Now let us have this word, and that will be the best close I could make to the whole thing tonight. "Steps to Christ," page 79 [original edition of 1892]: "The heart that rests most fully upon Christ will be the most earnest and active in labor for Him." Amen. (Congregation: "Amen.") . . . Do not think that the man who says that he rests wholly upon Jesus Christ is either a physical or a spiritual loafer. If he shows this loafing in his life, he is not resting in Christ at all, but on his own self. . . . That is faith that will bring to you the outpouring of the latter rain (GCB 1893, p. 302; emphasis original).

 

He was also clear on the relationship of the law to the gospel. That meant he understood true repentance, in refreshing contrast to fatal concepts that are popular today. It is a tragic mistake to assume that superficial confessions result in all our sins being washed away automatically, and that convictions from the Holy Spirit of deeper sin are from the devil and must therefore be repulsed. Note this clear truth:

 

When sin is pointed out to you, say, "I would rather have Christ than that." And let it go. (Congregation: "Amen.") . . . Then . . . where is the opportunity for any of us to get discouraged over our sins? Now some of the brethren here have done that very thing. They came here free; but the Spirit of God brought up something they never saw before.

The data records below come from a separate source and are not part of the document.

Relaxed point defects in YCuOS (P4/nmm)

Each is one defect in a periodic cell, named by the atoms that it adds and removes. Nearby atoms may have rearranged, and its site needn't be the most stable one. Unless it was free, the lattice is the bulk crystal's, which may come from another functional.

One O vacancy (Cu16O15S16Y16, charge +1, atomic moments summing to 0.6 μB), relaxed in r2SCAN:
63
Lattice="-7.6178 -7.6178 0 7.6178 -7.6178 0 0 -7.6178 8.3499" pbc="T T T"
O -0.954 -14.283 0.02
O -2.851 -12.375 0.001
O 1.027 -12.449 0.001
O -0.944 -6.665 0.021
O -2.926 -4.832 0
O 0.953 -4.757 0.001
Y -2.866 -10.462 1.127
Y 0.969 -10.479 1.124
Y 4.75 -10.479 1.124
Y 0.97 -6.662 1.147
Y 4.75 -6.662 1.147
Y 0.966 -2.845 1.128
Y 0.876 -14.278 1.23
Y -2.774 -6.66 1.232
S -0.949 -16.181 2.729
S -4.759 -12.358 2.716
S -0.948 -12.382 2.729
S 2.86 -12.423 2.688
S -0.952 -8.565 2.729
S 2.859 -8.584 2.718
S -4.758 -8.529 2.697
S -0.952 -4.762 2.727
Cu 2.859 -10.493 4.14
Cu 2.859 -6.66 4.124
Cu -2.86 -16.174 4.195
Cu 0.968 -16.193 4.181
Cu -0.963 -14.287 4.186
Cu 2.86 -14.288 4.219
Cu -2.854 -12.397 4.179
Cu 0.974 -12.389 4.162
Cu 4.748 -12.387 4.164
Cu -4.757 -10.459 4.163
Cu -0.94 -10.473 4.162
Cu 6.662 -10.47 4.162
Cu -2.867 -8.574 4.186
Cu 0.958 -8.557 4.193
Cu -0.936 -6.668 4.181
Cu 0.955 -4.78 4.177
S 0.952 -18.104 5.617
S 0.939 -14.286 5.633
S 4.781 -14.285 5.633
S -2.849 -10.486 5.618
S 0.963 -10.481 5.617
S 4.757 -10.481 5.617
S -2.895 -14.285 5.657
S 0.995 -6.668 5.655
Y -4.758 -16.265 7.121
Y -4.758 -12.297 7.108
Y -0.94 -20.01 7.221
Y -0.957 -16.176 7.221
Y 2.86 -16.171 7.199
Y -0.958 -12.392 7.221
Y 2.86 -12.392 7.202
Y -0.941 -8.558 7.22
O -0.949 -18.091 8.348
O 2.859 -18.086 8.319
O 0.954 -16.188 8.348
O 4.766 -16.188 8.348
O -6.593 -16.116 8.348
O -2.924 -16.116 8.348
O 2.86 -14.282 8.348
O -0.95 -10.474 8.348
O 2.859 -10.478 8.328

One S vacancy (Cu16O16S15Y16, charge +2), loosely relaxed in r2SCAN:
63
Lattice="-7.6178 -7.6178 0 7.6178 -7.6178 0 0 -7.6178 8.3499" pbc="T T T"
O -0.956 -14.282 0.025
O -2.85 -12.366 0.034
O 0.952 -12.375 0.03
O -4.749 -10.466 0.033
O -0.965 -10.485 0.04
O 2.867 -10.483 0.041
O -6.665 -8.576 0.021
O -2.869 -8.581 0.039
O 4.772 -8.582 0.041
O -4.756 -6.664 0.024
O -2.867 -4.752 0.035
O -0.964 -2.846 0.034
Y 0.95 -10.431 1.117
Y -2.815 -6.665 1.117
Y 0.952 -6.664 1.052
Y 4.718 -6.663 1.112
Y 0.95 -2.895 1.112
Y 0.952 -14.285 1.161
Y -2.856 -10.473 1.193
Y 4.763 -10.476 1.189
S -4.79 -12.402 2.71
S -0.927 -8.544 2.712
S 2.83 -8.546 2.712
S -0.925 -4.785 2.711
S -0.93 -16.166 2.786
S -0.942 -12.395 2.788
S 2.844 -12.396 2.787
S -4.785 -8.549 2.786
Cu 0.952 -16.508 4.003
Cu -1.272 -14.284 3.987
Cu 3.175 -14.285 3.987
Cu 0.951 -12.072 3.987
Cu -4.712 -10.533 4.137
Cu 6.615 -10.531 4.138
Cu -4.753 -14.278 4.216
Cu -6.666 -12.339 4.247
Cu -2.933 -12.345 4.182
Cu 4.835 -12.346 4.177
Cu -0.996 -10.413 4.158
Cu 2.9 -10.416 4.156
Cu -2.786 -8.604 4.166
Cu 0.95 -8.599 4.239
Cu 4.689 -8.603 4.17
Cu -0.964 -6.66 4.218
S -2.861 -10.473 5.648
S 4.761 -10.475 5.648
S 0.953 -6.669 5.633
S 0.952 -18.038 5.668
S -2.802 -14.286 5.661
S 4.705 -14.285 5.659
S 0.954 -10.54 5.656
Y -0.944 -20.003 7.244
Y -1.021 -16.259 7.222
Y 2.925 -16.255 7.222
Y -4.768 -16.179 7.242
Y -4.771 -12.386 7.244
Y -1.018 -12.312 7.217
Y 2.919 -12.318 7.213
Y -0.946 -8.562 7.243
O 0.952 -16.177 8.242
O -0.941 -14.283 8.239
O 2.843 -14.283 8.241
O 0.951 -12.391 8.241

One S vacancy (Cu16O16S15Y16, charge -2), loosely relaxed in r2SCAN:
63
Lattice="-7.6178 -7.6178 0 7.6178 -7.6178 0 0 -7.6178 8.3499" pbc="T T T"
O 0.953 -12.402 0.015
O -6.665 -8.542 0.008
Y -2.857 -10.479 1.11
Y 0.95 -10.499 1.14
Y 4.765 -10.479 1.108
Y -2.844 -6.656 1.093
Y 0.949 -6.662 1.08
Y 4.751 -6.655 1.094
Y 0.948 -2.832 1.132
Y 0.951 -14.283 1.204
S -0.963 -12.275 2.65
S -0.917 -16.273 2.673
S -4.739 -12.422 2.668
S 2.861 -12.276 2.652
S -4.798 -8.651 2.669
S -0.981 -8.515 2.674
S 2.886 -8.513 2.672
S -0.975 -4.806 2.669
Cu 0.955 -8.496 4.013
Cu 0.951 -4.863 4.019
Cu -2.789 -16.188 4.11
Cu 4.693 -12.382 4.146
Cu -4.77 -10.5 4.119
Cu -0.932 -10.456 4.119
Cu 2.843 -10.455 4.123
Cu 6.668 -10.507 4.125
Cu -2.925 -8.569 4.107
Cu -4.674 -14.271 4.204
Cu -2.784 -12.375 4.156
Cu -1.038 -6.658 4.204
Cu 0.941 -16.318 4.529
Cu 0.955 -12.273 4.493
Cu -0.232 -14.286 5.007
Cu 2.124 -14.296 5.011
S -2.625 -14.292 5.504
S 4.523 -14.292 5.501
S 0.954 -18.376 5.605
S -2.86 -10.467 5.588
S 4.763 -10.468 5.59
S 0.952 -10.218 5.604
S 0.952 -6.677 5.592
Y 2.835 -12.355 7.148
Y -0.938 -19.998 7.201
Y -4.773 -16.183 7.198
Y -0.938 -16.215 7.163
Y 2.841 -16.212 7.159
Y -4.777 -12.379 7.2
Y -0.934 -12.351 7.157
Y -0.941 -8.564 7.2
O -0.945 -18.101 8.31
O 2.848 -18.098 8.31
O -2.855 -16.184 8.313
O 0.952 -16.202 8.321
O 4.755 -16.181 8.311
O -4.766 -14.281 8.333
O -0.933 -14.282 8.275
O 2.837 -14.28 8.28
O 6.67 -14.281 8.334
O -2.852 -12.381 8.294
O 0.954 -12.37 8.304
O 4.752 -12.382 8.29
O -0.944 -10.46 8.305
O 2.848 -10.464 8.305

One S vacancy (Cu16O16S15Y16, charge +1, atomic moments summing to 0.6 μB), loosely relaxed in r2SCAN:
63
Lattice="-7.6178 -7.6178 0 7.6178 -7.6178 0 0 -7.6178 8.3499" pbc="T T T"
O -2.852 -12.371 0.015
O 0.952 -12.374 0.006
O -4.752 -10.471 0.018
O -0.958 -10.478 0.016
O 2.862 -10.477 0.016
O -2.861 -8.578 0.022
O 4.764 -8.577 0.022
O -2.863 -4.753 0.015
O -0.963 -2.853 0.017
Y 0.951 -14.285 1.145
Y 0.951 -10.453 1.123
Y -2.838 -6.661 1.121
Y 0.952 -6.663 1.07
Y 4.741 -6.661 1.123
Y 0.951 -2.876 1.116
Y -2.855 -10.477 1.165
Y 4.759 -10.476 1.165
S -4.778 -12.392 2.713
S -0.941 -8.553 2.717
S 2.842 -8.553 2.717
S -0.936 -4.777 2.712
S -0.918 -16.157 2.769
S -0.935 -12.403 2.774
S 2.838 -12.404 2.773
S -4.798 -8.536 2.768
Cu -4.759 -10.487 4.122
Cu -0.959 -10.458 4.142
Cu 2.864 -10.46 4.139
Cu 6.661 -10.49 4.122
Cu -2.847 -8.571 4.143
Cu 4.75 -8.571 4.146
Cu 0.952 -16.115 4.221
Cu -4.742 -14.277 4.209
Cu -0.856 -14.287 4.22
Cu 2.757 -14.287 4.222
Cu 0.952 -12.454 4.201
Cu -2.878 -12.379 4.159
Cu 4.782 -12.38 4.154
Cu -6.666 -12.35 4.214
Cu 0.95 -8.599 4.207
Cu -0.976 -6.661 4.209
S 0.952 -18.026 5.608
S -2.777 -14.288 5.604
S 4.68 -14.287 5.604
S 0.952 -10.553 5.606
S -2.861 -10.473 5.619
S 4.763 -10.474 5.619
S 0.951 -6.672 5.612
Y -0.952 -19.995 7.228
Y -4.757 -16.189 7.228
Y -0.994 -16.226 7.202
Y 2.898 -16.225 7.202
Y -4.763 -12.378 7.228
Y -0.992 -12.34 7.197
Y 2.895 -12.341 7.197
Y -0.957 -8.571 7.227
O 0.951 -16.178 8.269
O -4.756 -14.283 8.348
O -0.943 -14.282 8.269
O 2.847 -14.281 8.27
O 6.659 -14.283 8.349
O 0.951 -12.391 8.264
O 0.951 -8.578 8.344

One S vacancy (Cu16O16S15Y16, charge -1, atomic moments summing to 0.6 μB), relaxed in r2SCAN:
63
Lattice="-7.6178 -7.6178 0 7.6178 -7.6178 0 0 -7.6178 8.3499" pbc="T T T"
O 0.951 -12.393 0.009
O -6.667 -8.557 0.001
Y -2.855 -10.479 1.125
Y 0.951 -10.483 1.133
Y 4.757 -10.478 1.126
Y -2.849 -6.658 1.106
Y 0.95 -6.661 1.086
Y 4.751 -6.657 1.107
Y 0.951 -2.844 1.129
Y 0.952 -14.284 1.18
S -0.904 -16.224 2.706
S -4.749 -12.41 2.688
S -0.942 -12.315 2.684
S 2.842 -12.317 2.686
S -4.811 -8.603 2.706
S -0.969 -8.528 2.691
S 2.872 -8.528 2.69
S -0.965 -4.792 2.688
Cu -2.798 -16.183 4.116
Cu 4.7 -12.385 4.148
Cu -4.756 -10.505 4.125
Cu -0.949 -10.45 4.132
Cu 6.657 -10.508 4.128
Cu 2.858 -10.45 4.133
Cu -2.917 -8.564 4.113
Cu 0.954 -8.542 4.087
Cu 0.952 -4.812 4.093
Cu -4.688 -14.273 4.209
Cu -2.793 -12.382 4.153
Cu -1.021 -6.657 4.209
Cu 0.947 -16.3 4.331
Cu 0.956 -12.297 4.287
Cu -0.294 -14.292 4.853
Cu 2.197 -14.302 4.853
S -2.645 -14.29 5.52
S 4.549 -14.289 5.519
S 0.953 -18.257 5.626
S -2.858 -10.466 5.6
S 4.761 -10.467 5.601
S 0.952 -10.342 5.622
S 0.952 -6.679 5.595
Y -0.937 -19.993 7.201
Y -4.774 -16.191 7.205
Y -0.952 -16.21 7.174
Y 2.854 -16.21 7.176
Y -4.778 -12.374 7.203
Y -0.947 -12.354 7.165
Y 2.847 -12.354 7.165
Y -0.941 -8.572 7.204
O -0.95 -18.097 8.323
O 2.852 -18.096 8.325
O -2.857 -16.185 8.328
O 0.95 -16.187 8.305
O 4.761 -16.184 8.327
O -4.761 -14.282 8.327
O -0.94 -14.279 8.285
O 2.842 -14.279 8.286
O 6.665 -14.281 8.329
O -2.857 -12.379 8.313
O 0.95 -12.379 8.293
O 4.759 -12.38 8.31
O -0.953 -10.468 8.328
O 2.855 -10.468 8.328

One Y vacancy (Cu16O16S16Y15, charge -3), loosely relaxed in r2SCAN:
63
Lattice="-7.6178 -7.6178 0 7.6178 -7.6178 0 0 -7.6178 8.3499" pbc="T T T"
O -2.87 -12.361 0.025
O -4.737 -10.493 0.026
O -0.969 -10.46 0.024
O 2.879 -10.46 0.024
O -2.838 -8.59 0.028
O 0.956 -8.578 0.023
O 4.748 -8.59 0.028
O -0.957 -6.666 0.019
O 2.866 -6.666 0.019
O 0.955 -4.755 0.02
O -2.838 -4.743 0.025
O -0.97 -2.874 0.026
Y 0.955 -10.574 1.124
Y -2.951 -6.665 1.123
Y 0.954 -6.665 1.146
Y 4.861 -6.664 1.123
Y 0.955 -2.759 1.12
Y -2.852 -10.474 1.168
Y 4.762 -10.474 1.168
S -0.99 -16.225 2.714
S -4.777 -12.39 2.745
S -0.987 -12.335 2.713
S 2.894 -12.339 2.712
S -4.719 -8.609 2.716
S -0.937 -8.548 2.742
S 2.844 -8.549 2.742
S -0.933 -4.771 2.745
Cu 0.951 -16.159 4.1
Cu -0.932 -14.277 4.078
Cu 2.841 -14.284 4.082
Cu 0.958 -12.398 4.105
Cu -4.735 -14.28 4.205
Cu -6.665 -12.355 4.225
Cu -2.85 -12.36 4.17
Cu 4.756 -12.36 4.169
Cu -4.738 -10.471 4.162
Cu -0.969 -10.474 4.157
Cu 2.881 -10.475 4.152
Cu 6.646 -10.469 4.165
Cu -2.858 -8.595 4.173
Cu 0.953 -8.598 4.209
Cu 4.767 -8.593 4.171
Cu -0.975 -6.661 4.205
S 0.956 -18.027 5.596
S -2.792 -14.287 5.595
S 0.954 -14.284 5.604
S 4.703 -14.286 5.596
S 0.956 -10.538 5.595
S 0.955 -6.673 5.603
S -2.85 -10.478 5.664
S 4.758 -10.477 5.665
Y -0.913 -20.035 7.25
Y -0.957 -16.2 7.243
Y 2.868 -16.199 7.242
Y -4.794 -12.417 7.249
Y -0.957 -12.372 7.239
Y 2.867 -12.373 7.24
Y -0.913 -8.538 7.25
Y -4.795 -16.157 7.25
O 0.956 -19.879 8.215
O -4.638 -14.286 8.214
O 6.548 -14.285 8.215
O 0.955 -8.689 8.217

One Cu vacancy (Cu15O16S16Y16, charge -1), loosely relaxed in r2SCAN:
63
Lattice="-7.6178 -7.6178 0 7.6178 -7.6178 0 0 -7.6178 8.3499" pbc="T T T"
O -0.942 -14.28 0.027
O -0.965 -6.663 0.025
O 2.853 -6.662 0.002
Y -2.871 -10.466 1.131
Y 0.963 -10.476 1.132
Y 4.752 -10.478 1.136
Y 0.946 -6.664 1.143
Y 4.763 -6.664 1.139
Y 0.962 -2.845 1.131
Y 0.974 -14.282 1.163
Y -2.878 -6.662 1.167
S -0.96 -16.187 2.725
S -4.762 -12.378 2.719
S -0.96 -12.363 2.723
S 2.857 -12.351 2.708
S -4.76 -8.589 2.706
S -0.951 -8.572 2.725
S 2.857 -8.558 2.72
S -0.948 -4.747 2.724
Cu -0.916 -14.275 4.145
Cu -0.986 -6.657 4.149
Cu -0.951 -18.084 4.168
Cu -2.856 -16.188 4.182
Cu 1.02 -16.119 4.175
Cu -6.668 -12.375 4.178
Cu -2.858 -12.376 4.179
Cu 1.023 -12.439 4.179
Cu 4.692 -12.438 4.178
Cu -0.955 -10.468 4.167
Cu 2.854 -10.495 4.174
Cu -4.761 -10.439 4.185
Cu 0.948 -8.569 4.177
Cu -2.923 -8.504 4.174
Cu 2.856 -6.659 4.166
S 0.947 -18.096 5.62
S -2.869 -14.282 5.623
S 0.928 -14.283 5.636
S 4.786 -14.284 5.632
S -2.852 -10.477 5.621
S 0.946 -10.472 5.618
S 4.765 -10.474 5.619
S 0.962 -6.663 5.622
Y -0.961 -20.01 7.212
Y -4.765 -16.189 7.205
Y -0.942 -16.174 7.208
Y 2.852 -16.163 7.176
Y -4.764 -12.375 7.204
Y -0.945 -12.394 7.207
Y 2.854 -12.404 7.174
Y -0.957 -8.557 7.214
O 0.954 -19.998 8.348
O -0.953 -18.089 8.345
O 2.859 -18.074 8.316
O -6.663 -16.183 8.348
O -2.859 -16.182 8.347
O 0.957 -16.182 8.348
O 4.753 -16.186 8.346
O -4.759 -14.278 8.339
O -2.861 -12.381 8.347
O 0.956 -12.382 8.346
O 4.752 -12.382 8.345
O -0.955 -10.475 8.343
O 2.856 -10.488 8.313

One interstitial O atom (Cu16O17S16Y16, charge -1, atomic moments summing to 0.9 μB), loosely relaxed in r2SCAN:
65
Lattice="-7.6178 -7.6178 0 7.6178 -7.6178 0 0 -7.6178 8.3499" pbc="T T T"
O 0.953 -8.568 0.066
O -0.959 -6.658 0.085
O 2.862 -6.659 0.075
O 0.953 -4.735 0.104
Y 0.951 -14.267 1.04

The Spirit of God went deeper than it ever went before, and revealed things they never saw before; and then, instead of thanking the Lord that that was so, and letting the whole wicked business go, and thanking the Lord that they had ever so much more of Him than they ever had before, they began to get discouraged. . . . And they got no good out of the meetings day after day.

 

If the Lord has brought up sins to us that we never thought of before, that only shows that He is going down to the depths, and He will reach the bottom at last; and when He finds the last thing that is unclean or impure, that is out of harmony with His will, and brings that up, and shows that to us, and we say, "I would rather have the Lord than that"-- then the work is complete, and the seal of the living God can be fixed upon that character. . . .

 

Which would you rather have, the completeness, the perfect fulness of Jesus Christ, or have less than that, with some of your sins covered up that you never knew of? . . . So He has got to dig down to the deep places we never dreamed of, because we cannot understand our hearts. . . . Let Him go on, brethren; let Him keep on His searching work (ibid., p. 404).

 

Note the speaker's clear concept that Satan controls the natural mind unless there is a daily crucifixion of self with Christ. "The offence of the cross" was present. One brief illustration of his pointed applications must suffice to show that here was a genuine message, a call to a union with Christ through self being crucified with Him on the cross:

 

We have the word here that those things are amongst us; ambition for place, jealousy of position, and envy of situation; those things are amongst us. Now the time has come to put them away, . . . for each one to find how low he can get at the feet of Christ, and not how high in the Conference, or in the estimation of men, or how high in the Conference Committee, or General Conference Committee. . . . No difference what it costs; that has nothing to do with it (ibid., p. 166).

 

Bound up with this solemn call to repentance was the repeated assurance of a deep, solid gladness in the Lord. There was no extreme of emotionalism evident, but tears of contrition were shed. It was a solid and genuine work of the Holy Spirit that A. T. Jones presented at that 1893 meeting.

 

Probably there has never been in our 100 years a more beautiful message presented at a General Conference session, so deeply indited by the Holy Spirit under a hovering pillar of fire and cloud that beckoned onward to eschatalogical fulfillment.

 

But fanaticism crept in near the close of the session, introduced by someone other than A. T. Jones.